However, the South Korean economy is dominated by its conglomerate giants such as Samsung, Hyundai, LG and SK Telecom. These companies, or ‘chaebols,’ make up over half of the Korean economy, so that small and medium enterprises struggle to grow and compete against this dominance.
Korea’s efforts are further threatened by a demographic time- bomb. While economic development brought wealth, it has also led to collapsing birth rates in South Korea, a similar problem China will now face. However, unlike China, South Korea does not have extensive natural resources or a large population (South Korea’s population is 60million, compared to Japan’s 120million) to sustain the Korean workforce.
Joon Nak Choi suggests that South Korea needs new business strategies, educational policies and social structures in order to meet these challenges and prevent South Korea from slipping into deeper economic malaise.
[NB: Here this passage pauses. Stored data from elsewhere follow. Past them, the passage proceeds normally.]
Calculated properties

Compound & Symmetry & System & Theory & Remark & Result & measured \\
\hline
monoclinic HfO2 & P21/c & Si on Hf's site next to interstitial H, in its lowest form at each charge & DFT-HSE06 & not checked against measurements & charge-state transition level (+/-) referenced to the VBM 3.46 eV; linear pressure coefficient of ε(+1/-1) − E_VBM 13 meV/GPa; pressure coefficient of the depth of the (+1/-1) charge transition level below the conduction band edge -13 meV/GPa & - \\
wurtzite cadmium monosulfide & No. 186 & As_{Cd} & G₀W₀@r2SCAN + r2SCAN+rVV10 relaxation energies & a charge may not be stable; an unsure finite-size correction; not converged with the cell's size; not checked against measurements & charge-state transition level (3+/2+) referenced to the VBM 0.38 eV & - \\
Sn on W's site in free-standing monolayer 2H-WSe2 & - & - & dielectric-dependent range-separated hybrid r2SCAN & such values missed their lab check & charge-state transition level (-/2-) referenced to the VBM 2.17 eV; charge-state transition level (-/2-) under the CBM 0.40 eV; (-1/-2) charge transition level relative to the vacuum level -3.59 eV & - \\
Mo-site Sb in free-standing 2H-MoSe₂ single layer & - & - & rev-vdW-DF2 & such values missed their lab check & charge-state transition level (-/2-) referenced to the VBM 1.97 eV; charge-state transition level (-/2-) under the CBM -0.48 eV; (-1/-2) charge transition level relative to the vacuum level -3.56 eV & - \\
Ge-on-B substitutional defect paired with a neighbouring H adatom in unsupported monolayer h-BN & - & - & dielectric-dependent range-separated hybrid r2SCAN & such values missed their lab check & charge-state transition level (+/0) referenced to the VBM 0.71 eV; (+1/0) charge transition level relative to the vacuum level -7.14 eV; charge-state transition level (0/-) referenced to the VBM 7.02 eV; (0/-1) charge transition level relative to the vacuum level -0.82 eV & - \\
alpha-aluminum(III) oxide & No. 167 & Coᵢ, net spin 3 μB at charge +2 and 2 μB at charge +1 & DD-r2SCAN & - & charge-state transition level (2+/+) referenced to the VBM 4.90 eV; charge-state transition level (2+/+) under the CBM 5.25 eV & - \\
monoclinic ordered Hf₀.₅Zr₀.₅O₂ & No. 4 & C_{Zr}, an ordered alloy & G₀W₀@r2SCAN + r2SCAN relaxation energies & the host's gap may be too narrow; the carriers probably lie mostly on the host's atoms; not converged with the cell's size; not checked against measurements & charge-state transition level (0/2-) referenced to the VBM 4.21 eV & - \\
N on O's site in amorphous In-Ga-Zn oxide (In:Ga:Zn = 3:1:1) & - & at an O site originally bonded to Zn at 1.96 Å, Zn at 2.06 Å, In at 2.08 Å, Zn at 2.14 Å & DFT-r2SCAN & a learned potential made the glass; not checked against measurements, and a related check on crystals missed; one site in one model; in a larger cell the conduction band may take its electrons & charge-state transition level (+/-) referenced to the VBM 1.16 eV & - \\
anatase (titanium(IV) oxide) & - & B_{O} & DD-RSH-CAM & an unsure finite-size correction & charge-state transition level (5+/4+) referenced to the VBM 4.35 eV; charge-state transition level (5+/4+) under the CBM 0.31 eV & - \\
Re_Mo–H_ad complex in free-standing monolayer 2H-MoTe₂ & - & - & dielectric-dependent range-separated hybrid r2SCAN & the same atoms are lower as another defect; such values missed their lab check & charge-state transition level (2+/+) referenced to the VBM 0.34 eV; charge-state transition level (2+/+) under the CBM 1.56 eV; (+2/+1) charge transition level relative to the vacuum level -5.06 eV; charge-state transition level (+/0) referenced to the VBM 0.96 eV; charge-state transition level (+/0) under the CBM 0.94 eV; (+1/0) charge transition level relative to the vacuum level -4.44 eV & - \\
Si2ON2 & Cmc21 & Gd on Si's site & DD-RSH-CAM & the host's gap may be too wide; this method missed its lab check; 4f levels left out & charge-state transition level (3+/0) referenced to the VBM 1.62 eV; charge-state transition level (3+/0) under the CBM 6.48 eV; charge-state transition level (0/-) referenced to the VBM 2.18 eV; charge-state transition level (0/-) under the CBM 5.93 eV & - \\
2H-moly disulfide & No. 194 & Pb_{Mo} & G₀W₀@r2SCAN + r2SCAN+rVV10 relaxation energies & spin-orbit coupling matters here, and is left out; not converged with the cell's size; not checked against measurements & charge-state transition level (-/2-) referenced to the VBM 0.97 eV & - \\
diamond cubic elemental silicon & - & Re_{Si}, net spin 2 μB at charge +1 and 1 μB at charge 0 & DD-r2SCAN & - & charge-state transition level (+/0) referenced to the VBM 0.04 eV; charge-state transition level (+/0) under the CBM 1.10 eV & Si (Fd-3m): defect level below the conduction band 0.35 eV (single crystal, for Re, donor, DLTS) \\
4H-carborundum & No. 186 & Re_{Si}, on the quasi-cubic site of Si, net spin 1 μB at charge +2 and 2 μB at charge +1 & DFT-HSE06 & - & charge-state transition level (2+/+) referenced to the VBM 0.21 eV; charge-state transition level (2+/+) under the CBM 2.93 eV & - \\
monoclinic zirconium(IV) oxide & - & Ru_{Zr} & DFT-HSE06 & less sure for a partly filled d or f shell; the host's gap may be too narrow & charge-state transition level (2+/+) referenced to the VBM 0.52 eV; charge-state transition level (2+/+) under the CBM 4.74 eV; charge-state transition level (+/0) referenced to the VBM 1.93 eV; charge-state transition level (+/0) under the CBM 3.34 eV; charge-state transition level (0/-) referenced to the VBM 2.75 eV; charge-state transition level (0/-) under the CBM 2.52 eV & - \\
InGaZnO4 & P2/m & Si on Ga's site next to a vacancy of O, with its cations ordered, on the O site with 1 Ga + 3 In neighbours at a mean 2.15 Å, net spin 1 μB at charge +2 and 0 μB at charge +1, in a metastable form at charge +1 & DD-r2SCAN & one charge is never the lowest (negative U); the pair isn't bound at some charges & charge-state transition level (2+/+) referenced to the VBM 3.32 eV; charge-state transition level (2+/+) under the CBM 0.76 eV & - \\
interstitial O in amorphous In-Zn-O with an In/Zn atomic ratio of 1/2 & - & at a site where it rests at charge 0 as a peroxide ion, with O bonded to Zn at 1.97 Å, In at 2.09 Å, and O bonded to Zn at 2.06 Å, Zn at 2.12 Å, Zn at 2.18 Å & HSE06 (relaxed in HSE06) & a learned potential made the glass; not checked against measurements, and a related check on crystals missed; one site in one model & charge-state transition level (0/2-) referenced to the VBM 1.65 eV & - \\
rutile tin(IV) oxide & No. 136 & Co_{Sn} & r2SCAN with HSE06 band edges & less sure for a partly filled d or f shell; the host's gap may be too narrow; this method missed its lab check & charge-state transition level (+/0) referenced to the VBM 0.82 eV; charge-state transition level (+/0) under the CBM 2.04 eV; charge-state transition level (0/-) referenced to the VBM 2.01 eV; charge-state transition level (0/-) under the CBM 0.84 eV & - \\
zinc-blende indium monophosphide & - & Nᵢ & DFT-HSE06 & a lower state may be missing; this method missed its lab check & charge-state transition level (+/0) referenced to the VBM 0.53 eV; charge-state transition level (+/0) under the CBM 0.89 eV & - \\
Cl at the S position paired with a vacancy of S across the layer in a free-standing 2H-WS₂ monolayer & - & - & r2SCAN+rVV10 & such values missed their lab check & charge-state transition level (+/0) referenced to the VBM 0.75 eV; charge-state transition level (+/0) under the CBM 1.22 eV; (+1/0) charge transition level relative to the vacuum level -5.20 eV; charge-state transition level (0/-) referenced to the VBM 1.88 eV; charge-state transition level (0/-) under the CBM 0.09 eV; (0/-1) charge transition level relative to the vacuum level -4.07 eV & - \\
wurtzite gallium mononitride & - & Rh_{Ga}, net spin 1 μB at charge +1 and 2 μB at charge 0 & HISS & this method missed its lab check & charge-state transition level (+/0) referenced to the VBM 1.54 eV; charge-state transition level (+/0) under the CBM 2.52 eV & - \\
C-type yttrium sesquioxide & - & Cuᵢ & DFT-HSE06 & a lower state may be missing; the carriers may be the host's own; less sure for a partly filled d or f shell; the host's gap may be too narrow; this method missed its lab check & charge-state transition level (2+/+) referenced to the VBM 1.34 eV; charge-state transition level (2+/+) under the CBM 4.32 eV & - \\
α-quartz silicon(IV) oxide & - & Vac_{O}–B_{Si} center, net spin 0 μB at charge +1 and 1 μB at charge 0, in a metastable form at charge +1 & DFT-HSE06 & - & charge-state transition level (+/0) referenced to the VBM 3.67 eV; charge-state transition level (+/0) under the CBM 4.15 eV & - \\
additional iridium atom in the amorphous SiO₂ matrix & - & mean over cells' lowest sites & PBEsol on r2SCAN geometries & not checked against measurements; a learned potential made the glass & charge-state transition level (0/-) referenced to the VBM 3.57 eV & - \\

South Korea has relied on its export-oriented development model to become an economic powerhouse, but has now reached the limits of this model. Indeed, Korea’s phenomenal growth has incubated the seeds of its own destruction. Learning from the Korean developmental experience, China has adopted key elements of the Korean development model and has become a potent competitor in electronics and the heavy industries. Meanwhile, the organizational and institutional legacies of late industrialization has constrained Korean efforts to move into technology entrepreneurship and the service sector. These strategic challenges are compounded by a demographic bomb, as social development has led to collapsing birthrates in Korea, much like other developed countries in Europe and Asia. Within the next few years, the Korean workforce will start diminishing in size and aging rapidly, straining the country’s resources and curtailing its growth. In this seminar, Joon Nak Choi will discuss innovations in business strategy, educational policy and social structure that are directly relevant to these problems, alleviating or perhaps even reversing Korea’s economic malaise -- and also how these solutions might also apply towards other East Asian societies facing similar problems.
Joon Nak Choi is Assistant Professor of Management and an IEMS Faculty Associate at the Hong Kong University of Science and Technology. Choi spent 2016 as Koret Fellow and Visiting Assistant Professor at the Korea Program at Stanford University's Walter H. Shorenstein Asia-Pacific Research Center (Shorenstein APARC), where he conducted the research to be presented at the seminar.